-- Text shown follows --

I was at St. Peter’s Basilica yesterday afternoon – together with the participants of the summer course on Ecumenical and Interreligious Movements. I’ve been here so many times before and it’s good to be back – after 15 years. There were a lot of people – but it was difficult to distinguish the tourists from the pilgrims. Well, one can be both.
The most moving experience for me was going below the basilica and visiting the tomb of St. Peter and the other popes, especially John Paul II and John XXIII – my favorite popes. I said prayer before their tombs. Unfortunately, taking pictures of the tombs was prohibited.
I believe that what matters most is visiting the tomb of St. Peter and the popes after a long journey, and not just seeing the beautiful basilica and the works of art of Michaelangelo and Bernini.
In the middle ages, there were three major centers of pilgrimage – Jerusalem, Rome and Santiago de Compostela (Spain). Pilgrims would often go on a long journey – usually on foot – to reach these places. Now, it is easier and faster to get to these places. And it is difficult to distinguish the tourists and the pilgrims. At least at the Santiago de Compostela only those who have journeyed on foot (at least 100 km) or by bicycle (at least 200 km) can get the pilgrim’s certificate. This is what I will be doing next month – journeying barefoot along the 800 km trail of the Camino Frances starting at the foothills of the Pyrenees mountains and ending at the cathedral where St. James is believed to be entombed.
In a pilgrimage, what matters is not just the destination but the journey. The journey is both inner/spiritual and physical/geographical. The long physical/geographical journey moves the pilgrim to an inner/spiritual journey. This means moving at a slow, relax pace. There is no need to rush.

-- Text shown concluded --

### Task description
According to the text on pilgrimage above, what minimum distance must someone travel by bicycle to get the pilgrim's certificate at Santiago de Compostela?

-- Data block follows --

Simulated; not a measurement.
{"material": "amorphous Sb₁₄Sn₁₀Te₇₆", "family": "infrared chalcogenide glasses", "design": {"base": "Te", "second": "Sn", "second_percent": 10, "third": "Sb", "third_percent": 14, "fourth": null, "fourth_percent": 0}, "nominal_atomic_percent": {"Sb": 14.0, "Sn": 10.0, "Te": 76.0}, "method": "One cell of this glass, which learned potentials quenched from the melt and DFT then relaxed. One cell's values scatter about the glass's. The melts were cooled under a load, which was chosen to bring six trial glasses near their measured densities. So fast a quench leaves more disorder than a real glass has, and the composition may really crystallise or unmix. VASP then calculated the cells in r²SCAN+rVV10 at one k-point, without spin. A cell counts as relaxed if no force is over 0.15 eV/Å. A learned potential proposes how the ions follow a strain or a field, and directions in which it slides are pinned. That can leave one cell's modulus a fifth too high. The moduli are Voigt's averages, an upper bound. Neighbours are counted within 0.4 Å of the sum of their covalent radii but not across four-membered rings, and their means are over the atoms. The mean bond length averages each kind of bond's median. The formation energy is from the elements' crystals and molecules, whose runs had their own cutoff and k-meshes, with no correction. The electrons' responses are plain r²SCAN's. The spectrum is of independent electrons on a finer mesh, with the empty bands raised by HSE06's shift. Tauc's line is fitted where α is 100,000 to 400,000 per cm. The index is at 1550 nm, from that spectrum alone. The index leaves out the defects' absorption, below the Tauc gap or under 0.25 eV in r²SCAN. A nearly gapless cell's index can be a fifth from the others'.", "check_against_measurements": {"summary": "Against measurements on chalcogenide films and glasses, this method's mean error, and its root-mean-square error in a change, were: density 3% low and 4% (32 cases, and 1 with no value); Young's modulus 14% low and 20% (32 cases); index 7% high and 11% (18 cases); dielectric constant κ 4% high and 24% (8 cases, and 2 with no value); Tauc gap 22% low and 29% (27 cases). Over amorphous materials of all sorts, they were 1% high and 2% for 50 bond lengths, and 1% high and 13% for 53 coordination numbers. Between like materials the Tauc gap did no better than predicting no change. There were too few cases to judge dielectric constant κ. No formation energy or thermal conductivity was compared.", "properties": {"density": {"bar": "met", "least_change_taken_as_resolved": "10%"}, "Young's modulus": {"bar": "missed, with an error in a change of 20%, against a bar of 13% and 44% for predicting no change", "least_change_taken_as_resolved": "22%"}, "refractive index": {"bar": "missed, with an error in a change of 11%, against a bar of 3.5% and 22% for predicting no change", "least_change_taken_as_resolved": "13%"}, "mean bond length": {"bar": "missed, with an error in a change of 2.7% among films, against a bar of 2% and 22% for predicting no change", "least_change_taken_as_resolved": "4%"}, "mean coordination number": {"bar": "missed, with an error in a change of 13% (15% among films), against a bar of 10% and 69% for predicting no change", "least_change_taken_as_resolved": "17%"}}, "failed": {"Tauc gap, between like materials": "an error in a change of 29%, against a bar of 9% and 24% for predicting no change"}}, "atoms_in_the_cell": {"Sb": 14, "Sn": 10, "Te": 76}, "density_g_per_cm3": 6.022, "youngs_modulus_gpa": 25.443, "mean_coordination": 2.64, "mean_bond_length_angstrom": 2.954, "formation_energy_ev_per_atom": 0.013, "bulk_modulus_gpa": 19.599, "shear_modulus_gpa": 9.91, "failures": [], "structure_from_the_learned_potential": {"cubic_cell_side_angstrom": 15.035, "positions_angstrom": {"Sb": [[13.761, 8.815, 13.958], [12.811, 0.721, 12.676], [1.59, 4.659, 3.045], [7.954, 9.307, 4.573], [1.928, 12.741, 4.323], [10.794, 12.331, 7.002], [4.629, 6.567, 5.246], [5.073, 9.335, 14.531], [1.738, 6.27, 12.792], [13.677, 14.806, 2.034], [10.632, 5.259, 9.971], [1.075, 1.249, 9.323], [11.017, 11.944, 0.359], [7.481, 7.609, 8.166]], "Sn": [[4.794, 0.535, 7.675], [10.898, 1.382, 4.791], [7.124, 5.654, 13.185], [9.799, 0.963, 0.617], [9.687, 8.226, 0.471], [4.419, 4.508, 10.182], [4.873, 1.572, 0.076], [1.824, 9.1, 10.662], [4.654, 10.568, 6.757], [8.236, 14.294, 9.921]], "Te": [[12.31, 8.935, 9.687], [10.164, 13.828, 13.484], [3.908, 5.88, 2.054], [4.578, 7.619, 7.989], [14.867, 4.76, 14.406], [7.112, 7.119, 0.732], [2.889, 10.632, 13.089], [1.557, 5.036, 9.815], [12.481, 2.077, 0.102], [12.613, 0.872, 8.83], [6.932, 3.367, 6.085], [14.639, 7.107, 9.255], [5.774, 13.015, 8.993], [7.172, 13.439, 12.774], [12.885, 14.335, 6.43], [1.652, 6.621, 5.415], [5.609, 3.557, 2.847], [9.344, 3.237, 2.678], [3.718, 1.589, 10.311], [14.418, 10.453, 11.768], [3.397, 2.303, 4.236], [10.353, 12.281, 9.809], [1.695, 10.31, 6.01], [7.186, 1.152, 3.596], [1.353, 2.544, 0.783], [7.388, 10.398, 13.072], [14.564, 2.748, 11.617], [12.959, 9.096, 5.382], [10.91, 10.404, 4.041], [8.859, 2.735, 13.296], [2.799, 0.362, 2.195], [10.596, 1.808, 11.162], [13.157, 6.428, 11.563], [5.054, 11.623, 1.435], [7.704, 2.205, 8.504], [8.532, 10.885, 1.283], [4.506, 13.184, 11.642], [6.182, 9.641, 10.605], [10.983, 3.287, 7.323], [7.908, 10.291, 7.199], [5.064, 7.409, 11.913], [1.086, 13.767, 11.013], [7.952, 6.586, 5.47], [11.519, 4.909, 1.646], [14.878, 6.54, 1.604], [7.686, 12.779, 4.552], [2.064, 14.475, 7.16], [1.24, 0.653, 13.209], [10.818, 7.213, 7.885], [14.107, 12.651, 4.013], [13.508, 2.953, 3.928], [1.044, 3.528, 7.372], [4.169, 3.697, 6.905], [8.75, 14.482, 6.541], [0.555, 1.335, 5.373], [10.743, 5.812, 14.011], [11.03, 7.463, 2.845], [13.961, 10.569, 1.254], [7.754, 4.659, 9.86], [13.339, 13.484, 10.317], [5.02, 13.28, 5.134], [6.601, 1.389, 12.391], [1.898, 8.448, 14.741], [1.717, 8.795, 3.479], [12.622, 4.884, 5.757], [2.275, 11.359, 1.777], [9.234, 7.168, 11.638], [2.191, 11.355, 8.878], [7.027, 14.846, 1.168], [14.252, 13.001, 14.875], [13.318, 10.715, 7.61], [3.413, 14.096, 14.31], [11.06, 9.779, 13.411], [5.049, 9.169, 4.069], [3.948, 4.588, 13.25], [10.988, 14.133, 2.703]]}}, "structure_relaxed_by_dft": {"cubic_cell_side_angstrom": 15.141, "positions_angstrom": {"Sb": [[13.704, 8.821, 13.853], [12.847, 0.713, 12.8], [1.463, 4.739, 3.108], [8.029, 9.529, 4.716], [2.135, 13.082, 4.351], [10.815, 12.573, 7.049], [4.544, 6.543, 5.2], [5.157, 9.443, 14.442], [2.014, 6.419, 12.984], [13.914, 14.769, 2.103], [10.754, 5.16, 9.942], [0.977, 1.224, 9.416], [11.215, 12.032, 0.285], [7.546, 7.563, 8.124]], "Sn": [[4.758, 0.574, 7.789], [11.045, 1.356, 4.761], [7.152, 5.713, 13.249], [9.874, 1.002, 0.656], [9.8, 8.206, 0.442], [4.496, 4.448, 10.294], [4.872, 1.574, 0.149], [1.831, 9.131, 10.75], [4.582, 10.546, 6.945], [8.204, 14.588, 10.399]], "Te": [[12.418, 8.934, 9.675], [10.128, 13.93, 13.623], [3.864, 5.92, 2.156], [4.602, 7.589, 8.004], [15.116, 4.785, 14.483], [7.138, 7.229, 0.64], [2.998, 10.845, 13.062], [1.617, 5.036, 10.005], [12.52, 2.067, 0.153], [12.664, 1.003, 8.834], [6.984, 3.478, 6.13], [14.747, 7.156, 9.334], [5.901, 13.257, 9.111], [7.086, 13.307, 12.93], [13.017, 14.49, 6.543], [1.608, 6.679, 5.471], [5.593, 3.578, 2.799], [9.44, 3.233, 2.691], [3.664, 1.585, 10.398], [14.494, 10.501, 11.719], [3.337, 2.34, 4.207], [10.393, 12.548, 9.84], [1.708, 10.502, 6.24], [7.164, 1.238, 3.643], [1.313, 2.655, 0.775], [7.64, 10.511, 12.601], [14.579, 2.775, 11.661], [12.901, 9.14, 5.411], [10.74, 10.352, 3.924], [8.82, 2.755, 13.448], [2.764, 0.218, 2.228], [10.645, 1.953, 11.391], [13.287, 6.463, 11.673], [5.236, 11.673, 1.4], [7.695, 2.164, 8.503], [8.804, 10.879, 1.375], [4.417, 13.218, 11.701], [6.115, 9.582, 10.43], [10.962, 3.254, 7.341], [8.039, 10.291, 7.397], [5.058, 7.451, 11.95], [0.937, 13.927, 11.188], [7.957, 6.738, 5.334], [11.686, 4.855, 1.61], [14.811, 6.545, 1.52], [7.724, 12.875, 4.593], [2.051, 14.582, 7.25], [1.25, 0.759, 13.324], [10.907, 7.181, 7.896], [14.408, 12.677, 4.031], [13.591, 3.05, 4.076], [1.093, 3.579, 7.504], [4.148, 3.692, 6.883], [8.816, 14.648, 6.472], [0.55, 1.384, 5.473], [10.821, 5.799, 14.049], [11.09, 7.335, 2.85], [14.201, 10.542, 1.106], [7.893, 4.528, 9.992], [13.326, 13.639, 10.395], [5.091, 13.267, 5.385], [6.519, 1.448, 12.607], [2.376, 8.471, 14.976], [2.024, 9.008, 3.582], [12.603, 4.996, 5.871], [2.504, 11.508, 1.905], [9.416, 7.172, 11.754], [2.252, 11.462, 8.999], [7.154, 15.008, 1.223], [14.383, 13.027, 14.969], [13.335, 10.759, 7.596], [3.307, 14.25, 14.452], [11.066, 9.856, 13.358], [4.871, 9.196, 4.052], [4.089, 4.521, 13.392], [11.126, 14.207, 2.651]]}}, "run_times": ["melt and quench on a learned NEP in LAMMPS, and an anneal on PET-MAD-S 1.6, 6 runs (100 atoms): 649 to 1,001 s each on 4 vCPUs (AMD EPYC, Intel Xeon).", "r²SCAN+rVV10 relaxation in VASP, 6 runs (100 atoms): 761 to 1,771 s each on 16 vCPUs (AMD EPYC, Intel Xeon).", "a step, with no result, 4 runs: 69 to 137 s each on 16 vCPUs (AMD EPYC, Intel Xeon).", "r²SCAN+rVV10 elastic constants in VASP, 6 runs (100 atoms): 914 to 1,877 s each on 16 vCPUs (AMD EPYC, Intel Xeon).", "HSE06 levels in VASP, 4 runs (100 atoms): 173 to 328 s each on 16 vCPUs (AMD EPYC, Intel Xeon).", "r²SCAN optical spectrum in VASP, 4 runs (100 atoms): 514 to 926 s each on 16 vCPUs (AMD EPYC, Intel Xeon)."]}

-- Data block concluded --

### Your response
The minimum distance by bicycle is 200 km.